London might once have been an industrial city but now it relies on natural resources. Mining, mostly. At least that’s the impression a visitor would get wandering the city’s most affluent streets. A common sight is the hoarding around a ground floor with a boxed-in conveyor belt sticking out at an awkward upward angle, spouting earth into a skip in the road. This is the sign of the space-mine, the conjuring of domestic square footage from underground as the capital’s prime natural resource.

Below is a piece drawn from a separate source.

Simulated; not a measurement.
{"formula": "ZnAl2TeSe3", "space_group": "P1", "property": "Seebeck coefficient against doping and temperature", "of": {"carriers": "electrons"}, "method": {"name": "Boltzmann equation at a constant relaxation time, on r²SCAN's bands with spin–orbit coupling and without rVV10", "program": "The DFT code and BoltzTraP2 26.3.1", "known_error": "In our only tests with gaps over 1 eV in r²SCAN, on three oxides and TiCoSb, whose gaps reach 2.2 eV, it fell short of all 14 measured coefficients, typically by a third."}, "notes": ["BoltzTraP2 interpolated the bands from 688 k-points that symmetry leaves distinct, and misses further points near the edges by about 1 meV.", "Each mass is that of one parabolic band with as many electrons and the same conductivity or Seebeck coefficient.", "The values without an axis are for grains of all orientations side by side. In so low a symmetry the axes are the conductivity's principal ones, which are found anew at each doping and temperature.", "While one sign of carrier conducts, the coefficient depends on how the relaxation time changes with energy, and not on its length. The second set of values has scattering in proportion to the density of states, which in doped crystals missed measurements by more, nearly always falling short, and sometimes had the wrong sign.", "Doping only moves the Fermi level in the static crystal's bands, which is crude at 10²¹ per cm³. Phonon drag and polarons are left out, and whether the crystal can be so doped or so heated isn't calculated.", "The remaining notes are on the crystal's structure and ground state.", "The gap in r²SCAN+rVV10 is typically 20 to 30% too narrow, by our tests."], "caution": "Some of these results are doubtful; see the notes after them.", "structure": {"cell": {"a": 5.656, "b": 5.677, "c": 6.763, "alpha": 113.44, "beta": 113.76, "gamma": 91.06}, "sites": [["Zn", "1a", 0, 0, 0], ["Al", "1a", 0.2241, 0.7376, 0.4853], ["Al", "1a", 0.4845, 0.5175, 0.0025], ["Te", "1a", 0.618, 0.1393, 0.7199], ["Se", "1a", 0.1069, 0.6142, 0.7402], ["Se", "1a", 0.377, 0.3851, 0.2583], ["Se", "1a", 0.8605, 0.882, 0.2575]], "relaxed_in": "r²SCAN+rVV10", "starting_structure": "a calculated one from the Open Quantum Materials Database"}, "values": {"net_doping_per_cm3": [1e+18, 1e+19, 1e+20, 1e+21], "seebeck_coefficient_microvolt_per_K": {"300 K": [-326, -151, -62, null], "600 K": [-445, -258, -124, null], "900 K": [-533, -341, -185, null]}, "seebeck_coefficient_with_scattering_by_density_of_states_microvolt_per_K": {"300 K": [-267, -96, -23, null], "600 K": [-359, -171, -43, null], "900 K": [-423, -230, -74, null]}, "seebeck_coefficient_by_axis_microvolt_per_K": {"best conducting": {"300 K": [-330, -154, -63, null], "600 K": [-447, -260, -122, null], "900 K": [-531, -338, -178, null]}, "second": {"300 K": [-322, -146, -57, null], "600 K": [-434, -247, -118, null], "900 K": [-526, -334, -191, null]}, "third": {"300 K": [-326, -152, -66, null], "600 K": [-451, -265, -135, null], "900 K": [-547, -355, -194, null]}}, "conductivity_over_relaxation_time_1e18_per_ohm_m_s": {"300 K": [0.11, 1.0, 8.8, null], "600 K": [0.097, 0.95, 8.5, null], "900 K": [0.088, 0.87, 8.0, null]}, "conductivity_over_relaxation_time_by_axis_1e18_per_ohm_m_s": {"best conducting": {"300 K": [0.16, 1.5, 14, null], "600 K": [0.15, 1.5, 13, null], "900 K": [0.14, 1.3, 12, null]}, "second": {"300 K": [0.093, 0.88, 6.6, null], "600 K": [0.08, 0.77, 6.3, null], "900 K": [0.069, 0.68, 6.0, null]}, "third": {"300 K": [0.069, 0.66, 6.0, null], "600 K": [0.064, 0.63, 6.0, null], "900 K": [0.061, 0.6, 5.8, null]}}, "fermi_level_above_the_conduction_band_bottom_eV": {"300 K": [-0.03, 0.05, 0.22, null], "600 K": [-0.12, 0.01, 0.2, null], "900 K": [-0.25, -0.07, 0.16, null]}, "conductivity_mass_in_electron_masses": {"300 K": [0.26, 0.27, 0.32, null], "600 K": [0.29, 0.3, 0.33, null], "900 K": [0.32, 0.32, 0.35, null]}, "seebeck_mass_in_electron_masses": {"300 K": [0.27, 0.29, 0.46, null], "600 K": [0.34, 0.36, 0.51, null], "900 K": [0.45, 0.47, 0.6, null]}, "highest_power_factor_over_relaxation_time_1e10_W_per_m_K2_s": {"300 K": 8.2, "600 K": 30, "900 K": 59}, "doping_at_that_power_factor_per_cm3": {"300 K": 8e+20, "600 K": 8e+20, "900 K": 1e+21}, "seebeck_coefficient_at_that_power_factor_microvolt_per_K": {"300 K": -40, "600 K": -75, "900 K": -101}, "with_a_coefficient_of_at_least_100_microvolt_per_K": {"highest_power_factor_over_relaxation_time_1e10_W_per_m_K2_s": {"300 K": 2.7, "600 K": 17}, "doping_at_that_power_factor_per_cm3": {"300 K": 3e+19, "600 K": 2e+20}, "seebeck_coefficient_at_that_power_factor_microvolt_per_K": {"300 K": -101, "600 K": -100}}, "gap_of_these_bands_eV": 2.34}, "ground_state": {"method": "r²SCAN+rVV10", "program": "dft", "energy_above_hull_meV_per_atom": 14, "magnetic_order": "none"}, "notes_on_the_results": {"notes": ["The bands have a gap of 2.34 eV, against a gap of 2.43 eV without spin–orbit coupling.", "Within 0.3 eV of their bottom, the conduction bands have minima at Γ (one valley) and at the zone-boundary point k = (0.5, 0.5, −0.5) (one valley, 0.13 eV higher). Here k is in the reciprocal axes of the conventional cell. Valleys with a barrier of under 15 meV between them count as one.", "A null Seebeck coefficient at one doping is where the Fermi level would lie over 0.5 eV beyond the gap, which wasn't calculated.", "The highest power factor is sought among the dopings of 10¹⁷ to 10²¹ per cm³ that give the coefficient the carriers' own sign, and leave the Fermi level within 0.5 eV of the gap. At 300, 600 and 900 K it is still rising at one of those limits. At 300 and 600 K its coefficient is under 100 μV/K in size, so the carriers' own conduction of heat would leave a poor thermoelectric."]}, "run_times": {"this_property": ["r²SCAN single point (7 atoms, 4×4×4 k-mesh): 10 s on 4 vCPUs (AMD EPYC).", "r²SCAN single point (7 atoms, 294 k-points): 16 s on 16 vCPUs (AMD EPYC).", "r²SCAN single point with band energies (7 atoms, 4×4×4 k-mesh, bands at 203 k-points): 18 s on 16 vCPUs (AMD EPYC).", "r²SCAN single point with band energies (7 atoms, 4×4×4 k-mesh, bands at 15 k-points): 12 s on 4 vCPUs (AMD EPYC).", "r²SCAN+SOC single point with band energies, 3 runs (7 atoms, 4×4×4 k-mesh): from 44 s (bands at 304 k-points) to 77 s (bands at 268 k-points) on 16 vCPUs, summing to 2.9 min.", "BoltzTraP2, band interpolation and Boltzmann transport (7 atoms, 16 bands, 688 irreducible k-points): 15 s on 4 vCPUs (AMD EPYC).", "BoltzTraP2, band interpolation and search for valleys (7 atoms, 16 bands, 688 irreducible k-points): 12 s on 4 vCPUs (AMD EPYC).", "Together these used 58 vCPU-minutes."]}}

The issue of mega-basements has been back in the news recently with coverage of the feud between Holland Park neighbours Jimmy Page and Robbie Williams. The one-time Led Zeppelin guitarist is an architecture aficionado who lives in the remarkable Victorian Tower House, designed by the eccentric architect William Burges. He has argued that Mr Williams’ proposed dig would adversely affect the structural integrity of the Grade I-listed house. Mr Williams, who is planning to add to his 46-room house the usual subterranean gym and swimming pool, argues the disruption would be no worse than a passing car. Musos who might once have been throwing TVs out of their windows are now arguing about the finer points of Pre-Raphaelite interiors.
The basement boom started not in prime postcodes but among the merely-prosperous middle classes of Fulham and Wandsworth, with families expanding their cellars to accommodate relatively modest playrooms and dens. But both developers and the super-rich spotted an opportunity. Big basements had always been too expensive to be worthwhile, until London’s increasingly insane property prices flipped everything.